Yoga is a traditional physical and mental discipline that originated in India. It came from the Sanskrit root “yuj,” which means to control, unite and yoke. It literally translates to joining, union or conjunction. A person who practises yoga is often called Yogi or Yogini (female). Yoga is the union between the body, spirit and mind. It has been performed for over 5,000 years.
Yogic practises greatly influenced the growth of Sufism (the inner, spiritual dimension of Islam). Yogi adapted the asanas (physical postures) and pranayam (breath control). The practise of yoga is sometimes incorporated in Islamic life. Islam and yoga share the same belief that the body is a means to the realisation of spirituality and salvation. Through yoga skills, Islam believers are able to venerate Allah better and are then able to become better Muslims. It is believed that both Islam and yoga sprouted from the Primordial Tradition, al-dîn al-hanîf, sanâtana dharma, which every prophet of Allah brought and reaffirmed throughout the ages in all nations, revealed directly from the Creator.

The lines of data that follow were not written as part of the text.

Machine-learning estimates, not calculations

Compound	Functional	Remark	Work of separation [J/m²]
zircon-type zirconium silicate (100)/hexagonal cadmium sulfide (10-10) stack	ML-predicted r²SCAN+rVV10	-	0.5
tin(100) in contact with tantalum monoboride (111)	ML-predicted r²SCAN+rVV10	this method has passed no lab check, and failed one on pairs that react	2.3
tetragonal HfSiS(001)/C15 YPt2(110) stack	ML-predicted r²SCAN+rVV10	-	1.2
hexagonal dysprosium(10-10)/A15 trichromium silicide (100) stack	ML-predicted r²SCAN+rVV10	-	3.5
hexagonal cobalt(10-11)/layered lithium niobite (0001) stack	ML-predicted r²SCAN+rVV10	this method failed a lab check: work of separation	1
Fd-3m ZrW2(100) on I41md NbAs(001)	ML-predicted r²SCAN+rVV10	-	4.5
orthorhombic distrontium germanide (010)/hexagonal SrAs(10-10) stack	ML-predicted r²SCAN+rVV10	-	1.1
cubic BaNbO3(100)/orthorhombic AuSn4(010) stack	ML-predicted r²SCAN+rVV10	-	1
tetragonal potassium tetrafluoroaluminate (102)/ferroelectric orthorhombic zirconia(210) stack	ML-predicted r²SCAN+rVV10	-	1
tetragonal ditantalum silicide (101)/tetragonal PaAs2(001) stack	ML-predicted r²SCAN+rVV10	-	2.5
orthorhombic ScAlN2(110) [wurtzite (10-10)]/cubic rubidium oxide (110) stack	ML-predicted r²SCAN+rVV10	-	2
Fm-3m Pt(100) on P-62m CaAgAs(10-10)	ML-predicted r²SCAN+rVV10	this method failed a lab check: work of separation	3.2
Estimates only: a machine-learned model predicted what each named method would give, and no value below is a calculation or measurement. Some random noise has been added.

The predicted dopant segregation energy for the Pt_i defect located at the Ge(110)/Sb (arsenic type) boundary (remark: an idealized interface), using estimated r2SCAN, is -1.5 eV.
The predicted pairing energy (isolated neutral defects minus neutral pair, positive if bound) for the first-neighbour pair formed by Bi on the C sublattice and the B_i defect in 4H-SiC, using estimated HSE06, is 0.2 eV.
For substitutional C at the plane of contact between Lu and SiGe(001) (remark: an idealized interface), the segregation energy (minimum dopant energy over interface sites minus its energy within the semiconductor) expected from estimated r2SCAN is -1.5 eV.
Modelling the Al-on-Si substitution immediately neighbouring Ca at a site normally held by Ge in SiGe (F-43m) with estimated HSE06, one finds that the binding energy (neutral pair relative to its separate neutral parts, positive if bound) is 1.18 eV.
At the estimated r2SCAN level, the interfacial segregation energy (energy at the preferred interface site, taking the semiconductor interior as zero) for the S interstitial at an interface site in the Hf5Si3/Ge(111) stack (remark: an idealized interface) is -4.6 eV.
Within the estimated HSE06 approximation, the stepwise interstitial binding energy for Au at an interstitial site trapped by a single Be3V defect in silicon (remark: all defects neutral) takes the value 4.9 eV.
Evaluating the interface segregation energy (referenced to the dopant inside the semiconductor, negative if the best interface site attracts it) for substitutional Mg on the Ge site located at the Ge(001)/Zr boundary (remark: an idealized interface) with estimated r2SCAN gives about -2.4 eV.
Turning to interstitial Mn where Be5Au (relaxed from COD 1510596) meets Si(001) (remark: an idealized interface), the estimated r2SCAN segregation energy (dopant energy at the best interface site minus that inside the semiconductor) amounts to -2.10 eV.
For interstitial C added to a vacancy with one In on neighbouring lattice sites in silicon, the neutral-interstitial binding energy expected from estimated HSE06 is 5.5 eV.
According to estimated HSE06, the neutral-pair binding energy for a pair of adjacent defects in CdTe (F-43m) comprising an interstitial Ti atom and substitutional Zn on the Cd site equals 0.85 eV.
Q: What is the estimated r2SCAN interfacial work of separation for the interface between Ni(111) and SnO2(100) (rutile structure) containing 0.29 ML of Cl (remark: not checked against measurements)? A: about 0.0 J/m2.
The estimated HSE06 binding energy (cost of moving the two defects far apart, all species neutral) for a pair of adjacent defects in Ge (Fd-3m) comprising Sr occupying one Ge site and a vacancy is 2.95 eV.

Machine-learning estimates, not calculations

crystal & method & remark & work of interfacial separation [J/m2] \\
\hline
I4/mmm Ca₄Sb₂O (001) covered by Fm3̄m calcium fluoride (111) & ML-predicted r²SCAN+rVV10 & - & 0.5 \\
Fm3̄m sodium selenide (110) covered by Pm3̄m ScPd₃ (111) & ML-predicted r²SCAN+rVV10 & this method failed a lab check: work of separation & 1.2 \\
Pnma zirconium monogermanide (010) covered by Pm3̄m YMg (100) & ML-predicted r²SCAN+rVV10 & - & 2.3 \\
I4/mmm SrGa4(103) on C2/m Ni3Sn4(001) & ML-predicted r²SCAN+rVV10 & - & 1.6 \\
Fm-3m Co(110) on Fm-3m Pd(111) & ML-predicted r²SCAN+rVV10 & - & 4 \\
Imma BaAg₂ (011) covered by I4/mmm molybdenum disilicide (001) & ML-predicted r²SCAN+rVV10 & - & 1.8 \\
P-3m1 SiTe2(01-11) on R-3m Bi2Te3(0001) & ML-predicted r²SCAN+rVV10 & this method failed a lab check: work of separation & 0.2 \\
P2/c magnesium tungstate (110) covered by Cmcm zirconium disilicide (010) & ML-predicted r²SCAN+rVV10 & this method failed a lab check: work of separation & 1.8 \\
P6₃/mmc magnesium (0001) covered by P6₃/mmc hafnium (101̄1) & ML-predicted r²SCAN+rVV10 & - & 2.3 \\
I41md NbAs(103) on R-3c NdAlO3(10-14) & ML-predicted r²SCAN+rVV10 & this method failed a lab check: work of separation & 1.1 \\
Pm3̄m LaZn (110) covered by Im3̄m molybdenum (110) & ML-predicted r²SCAN+rVV10 & - & 3.1 \\
P2₁3 cobalt monosilicide (110) covered by I4/mcm pentatantalum trisilicide (110) & ML-predicted r²SCAN+rVV10 & - & 4 \\
P4₂/mnm CoGa₃ (001) covered by P6/mmm aluminum diboride (101̄1) & ML-predicted r²SCAN+rVV10 & - & 2.9 \\
P4/mmm PdHg (110) covered by P2₁3 cobalt monosilicide (100) & ML-predicted r²SCAN+rVV10 & - & 2.4 \\
P4/mmm iron platinum (001) covered by Pnma palladium monogermanide (111) & ML-predicted r²SCAN+rVV10 & - & 3.9 \\
Fd3̄m ZrMo₂ (111) covered by Pm3̄m PrCd (111) & ML-predicted r²SCAN+rVV10 & - & 3.8 \\
P6₃/mmc scandium oxysulfide (0001) covered by Im3̄m tantalum (110) & ML-predicted r²SCAN+rVV10 & this method failed a lab check: work of separation & 1.8 \\
Pmmn RuB2(110) on Fm-3m Co2MnSi(110) & ML-predicted r²SCAN+rVV10 & - & 4.2 \\
Pnma Ir₃Si₄ (100) covered by R3̄c Zr₃O (101̄1) & ML-predicted r²SCAN+rVV10 & - & 4.2 \\
Fm3̄m thorium (100) covered by Fm3̄m copper (110) & ML-predicted r²SCAN+rVV10 & - & 3.2 \\
Fm3̄m gold (100) covered by I4/mcm dihafnium silicide (211) & ML-predicted r²SCAN+rVV10 & - & 3.6 \\
P6₃/mmc titanium aluminum carbide 312 (0001) covered by Pm3̄m Ti₃AlC (100) & ML-predicted r²SCAN+rVV10 & - & 3.9 \\
P-3m1 PtSe2(0001) on P63/mmc Tb(0001) & ML-predicted r²SCAN+rVV10 & - & 2.5 \\
Fm-3m NdSe(100) on P-62m SrP(10-10) & ML-predicted r²SCAN+rVV10 & this method failed a lab check: work of separation & 1.1 \\
P6₃/mmc BaAgSb (0001) covered by P6/mmm YCu₅ (112̄1) & ML-predicted r²SCAN+rVV10 & this method failed a lab check: work of separation & 0.9 \\
Pm3̄m MgAg (110) covered by Fm3̄m gold (110) & ML-predicted r²SCAN+rVV10 & - & 2.6 \\
P6₃/mmc Nb₂AlC (0001) covered by I4₁/amd tin (110) & ML-predicted r²SCAN+rVV10 & - & 3.4 \\
R3̄ zinc hexafluorostannate (011̄2) covered by Fm3̄m zirconium dodecaboride (100) & ML-predicted r²SCAN+rVV10 & this method failed a lab check: work of separation & 1.1 \\
P6₃/mmc cadmium (0001) covered by I4/mmm diplatinum silicide (101) & ML-predicted r²SCAN+rVV10 & - & 2.1 \\
Pm3̄n V₃Sb (100) covered by Im3̄m vanadium (100) & ML-predicted r²SCAN+rVV10 & - & 4.4 \\
Immm Sr₂PdO₃ (001) covered by Pmmn Cu₃Al (021) & ML-predicted r²SCAN+rVV10 & this method failed a lab check: work of separation & 1.6 \\
Pnnm nickel diantimonide (101) covered by Pm3̄m BaNbO₃ (100) & ML-predicted r²SCAN+rVV10 & - & 1.3 \\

Surrogate-model predictions

Tc (0001)/SmSF (001)
functional: estimated r2SCAN+rVV10
remark: this method failed a lab check: work of separation
work of separation: 1.9 J/m²

Na (110) coating on LaScO<sub>3</sub> (001)
functional: estimated r2SCAN+rVV10
remark: this method failed a lab check: a work of adhesion's change between two substrates
work of separation: 0.6 J/m²

In (110)/NiTe<sub>2</sub> (0001)
functional: estimated r2SCAN+rVV10
work of separation: 0.7 J/m²

ZnCO<sub>3</sub> (10-14)/CuBS<sub>2</sub> (110)
functional: estimated r2SCAN+rVV10
work of separation: 0.6 J/m²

Calculated results with some random noise added

crystal & system & functional & (3−/−) thermodynamic transition level above the valence band edge [eV] \\
\hline
ferroelectric orthorhombic hafnium oxide & Ta-for-Hf substitution adjacent to a Zr-for-Hf substitution (TaHf–ZrHf) & approximate HSE06 & 4.81 \\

All results below come from a machine-learned surrogate that estimates what the named method would give; none is a calculation or measurement. Some random noise has been added.

When the Ti interstitial at the interface of Si(100) with an overlayer of Ta₂Co (remark: an idealized interface) is treated with estimated r2SCAN, the segregation energy (negative when the best interface site is more stable than a site inside the semiconductor) is -1.76 eV.
Within estimated r2SCAN, the segregation energy (best interface site versus semiconductor bulk, negative values favour pile-up) for Mo at an interstitial site at the junction of Cu (fcc) and Si(111) (remark: an idealized interface) comes to -1.1 eV.
Estimated r2SCAN dopant segregation energy (best interface site relative to the semiconductor interior, negative if the interface is preferred) for one Cr atom in an interstitial position at the interface that Si(111) forms with Ti₂Ga₃ (relaxed from COD 1522704) (remark: an idealized interface): -2.3 eV.
For a system consisting of an interstitial W atom at the boundary between SiGe(100) and a film of a-La₀.₆Sc₀.₄O₁.₅ (remark: an idealized interface; a learned potential made the glass), the estimated r2SCAN segregation energy (best interface site versus semiconductor bulk, negative values favour pile-up) is 0.3 eV.
System: Zr₅Ge₃ on Si(110) with N at an interstitial site at the interface (remark: an idealized interface); functional: estimated r2SCAN; bulk-to-interface transfer energy (dopant energy at the best interface site minus that in the semiconductor): -2.3 eV.
Checked the estimated r2SCAN dopant segregation energy for an interface between TaNi₂ and Si(111) containing one Al atom in place of a host Si atom (remark: an idealized interface) and got about -2.06 eV.
According to estimated r2SCAN, the segregation energy (best interface site versus semiconductor bulk, negative values favour pile-up) for ZrC on Si(110) with interstitial Ni at the interface (remark: an idealized interface) equals about -1.98 eV.
Every entry in this file is a machine-learned estimate of what the listed functional would return, not a calculated or measured result. Some random noise has been added.

In ML-HSE06, the binding energy Eb (neutral defects, positive = bound) associated with the scandium–fluorine complex (Sc_i–F_i) in ferroelectric orthorhombic hafnium(IV) oxide is 4.7 eV.
If ML-HSE06 is used for the Sc(i)–H(N) complex in wurtzite aluminum nitride, the resulting pair binding energy for neutral pair from neutral constituents (isolated defects minus complex) is 2.11 eV.
In ML-HSE06, the binding energy E$_{b}$ for neutral defects (isolated defects minus complex) associated with Br on O's site next to P on O's site in hexagonal La2O3 (P-3m1) is 2.4 eV.
If ML-HSE06 is used for a P–Na defect pair (P_O–Na_i) in rocksalt magnesia, the resulting E_bind (neutral pair from neutral constituents, energy cost of separating the pair) is about 5.3 eV.
Note that the ML-HSE06 binding energy (positive if they attract) (between neutral defects) for a Na_Zn-Ti_i pair in zinc telluride is 2.5 eV.
With the ML-HSE06 functional, the binding energy (positive if they attract) (between neutral defects) for the P–Au complex (P_Se–Au_i) in zinc-blende ZnSe works out to about 1.3 eV.
Based on ML-HSE06, the complex binding energy (energy released on pairing) for neutral pair from neutral constituents for a vacancy of O next to Zr on Be's site in wurtzite BeO (P63mc) is estimated at -0.14 eV.

Machine-learning estimates, not calculations

We ran ML-estimated r2SCAN+rVV10 on bcc W(110) grown on Ca4P2O(001) (remark: this method failed a lab check: work of separation) and found that its separation work is 1.5 J m-2.
When CuGaTe2(110) grown on ZrCoBi(110) is calculated with ML-estimated r2SCAN+rVV10, the separation work is 1.9 J m-2.
We ran ML-estimated r2SCAN+rVV10 on Ni3Si(111) grown on TaSi2(0001) and found that its separation work is 5 J m-2.
We ran ML-estimated r2SCAN+rVV10 on ScTe(10-13) grown on LaGa2(10-11) and found that its separation work is 1.7 J m-2.
We ran ML-estimated r2SCAN+rVV10 on Hf2Si(001) grown on In(110) and found that its separation work is 2.7 J m-2.
When Fm-3m Cu(111) on Pm-3m PdCu3(100) is calculated with ML-estimated r2SCAN+rVV10, the separation work is 3.4 J m-2.
When HfB12(100) grown on NbIr(100) is calculated with ML-estimated r2SCAN+rVV10, the separation work is 5.3 J m-2.
When CaUO4(01-12) grown on KF(100) is calculated with ML-estimated r2SCAN+rVV10, the separation work is 0.3 J m-2.
We ran ML-estimated r2SCAN+rVV10 on Fm-3m DyH2(111) on P63mc ZnO(0001)A (remark: this method failed a lab check: work of separation) and found that its separation work is 2.8 J m-2.
When the Zr(0001)/litharge-structured PbO(001) interface is calculated with ML-estimated r2SCAN+rVV10 (remark: this method failed a lab check: a work of adhesion's change between two substrates), the ideal work of separation (W_sep) is 0.9 J m-2.
When ZrSi(001) grown on ZrSiO4(110) is calculated with ML-estimated r2SCAN+rVV10 (remark: this method failed a lab check: work of separation), the separation work is 1.2 J m-2.
We ran ML-estimated r2SCAN+rVV10 on TiSi2(010) (Cmcm) grown on ZrSe3(001) (remark: this method failed a lab check: work of separation) and found that its separation work is 1.6 J m-2.
We ran ML-estimated r2SCAN+rVV10 on ZrTe(11-20) grown on CuTe(001) and found that its separation work is 0.9 J m-2.
When Fd-3m Bi2Ir2O7(110) on Fm-3m GeTe(110) is calculated with ML-estimated r2SCAN+rVV10 (remark: this method failed a lab check: work of separation), the separation work is 1.5 J m-2.
We ran ML-estimated r2SCAN+rVV10 on PdTe2(0001) grown on ZrPtGe(001) and found that its separation work is 1.7 J m-2.
We ran ML-estimated r2SCAN+rVV10 on Ru2Si(001) grown on TiGa3(001) and found that its separation work is 3.8 J m-2.
When Sb2Te(0001) grown on YGe(111) is calculated with ML-estimated r2SCAN+rVV10, the separation work is 0.8 J m-2.
We ran ML-estimated r2SCAN+rVV10 on V2GaC(0001) grown on YB2(10-11) and found that its separation work is 3.8 J m-2.
We ran ML-estimated r2SCAN+rVV10 on PdAs2(111) grown on FeRh(111) and found that its separation work is 3.3 J m-2.
We ran ML-estimated r2SCAN+rVV10 on Ta2B(211) grown on LaPd3(100) and found that its separation work is 4.2 J m-2.
We ran ML-estimated r2SCAN+rVV10 on P63/mmc TaS2(0001) on Imma NiFe2O4(100) [spinel (110)] (remark: this method failed a lab check: work of separation) and found that its separation work is 0.4 J m-2.
We ran ML-estimated r2SCAN+rVV10 on Ta5N6(10-10) grown on NiSi3P4(100) (remark: this method failed a lab check: work of separation) and found that its separation work is 2.6 J m-2.
When P4/mbm Nb3Si2(111) on Pm-3m TiRe(111) is calculated with ML-estimated r2SCAN+rVV10, the separation work is 4.9 J m-2.
When NbO(110) grown on SrTl(100) is calculated with ML-estimated r2SCAN+rVV10, the separation work is 1.6 J m-2.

Estimates for ideal, clean interfaces

compound & theory & remark & result \\
\hline
ErMg(100) (Pm-3m) on a LaMg2(100) (Fd-3m) substrate & estimated r2SCAN+rVV10 & - & interface separation energy 1.92 J/m² \\
Pnma SrCaSi(101) on Pnnm RuSb2(010) & estimated r2SCAN+rVV10 & - & interface separation energy 1.6 J/m² \\
YF3(111) covered by CuZn(110) & estimated r2SCAN+rVV10 & this method failed a lab check: a work of adhesion's change between two substrates & work of interfacial separation per unit area 0.46 J/m² \\
TiN(100) (Fm-3m) on a CaH2(011) (Pnma) substrate & estimated r2SCAN+rVV10 & this method failed a lab check: work of separation & interface separation energy 1.25 J/m² \\
Cu(100) (Fm-3m) on a TmAu(110) (Pm-3m) substrate & estimated r2SCAN+rVV10 & - & interface separation energy 2.84 J/m² \\
KCl(110) (Fm-3m) on a PbTe(110) (Fm-3m) substrate & estimated r2SCAN+rVV10 & - & interface separation energy 0.53 J/m² \\
Pd(111) (Fm-3m) on a TaO2(110) (P4_2/mnm) substrate & estimated r2SCAN+rVV10 & - & interface separation energy 2.13 J/m² \\
MgB2(10-11) (P6/mmm) on a Ni3N(10-11) (P6_322) substrate & estimated r2SCAN+rVV10 & - & interface separation energy 4.2 J/m² \\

Yoga involves stretching to help the body become more flexible. It involves poses that require supporting the weight of your body while maintaining balance, such as the Tree Pose which increases the body’s strength. Practising yoga will help to shape long, lean muscles. It prevents and alleviates the causes of back pain and it improves body alignment. Yoga also provides the mental benefits of the calmness of mind and it reduces stress and increases body awareness.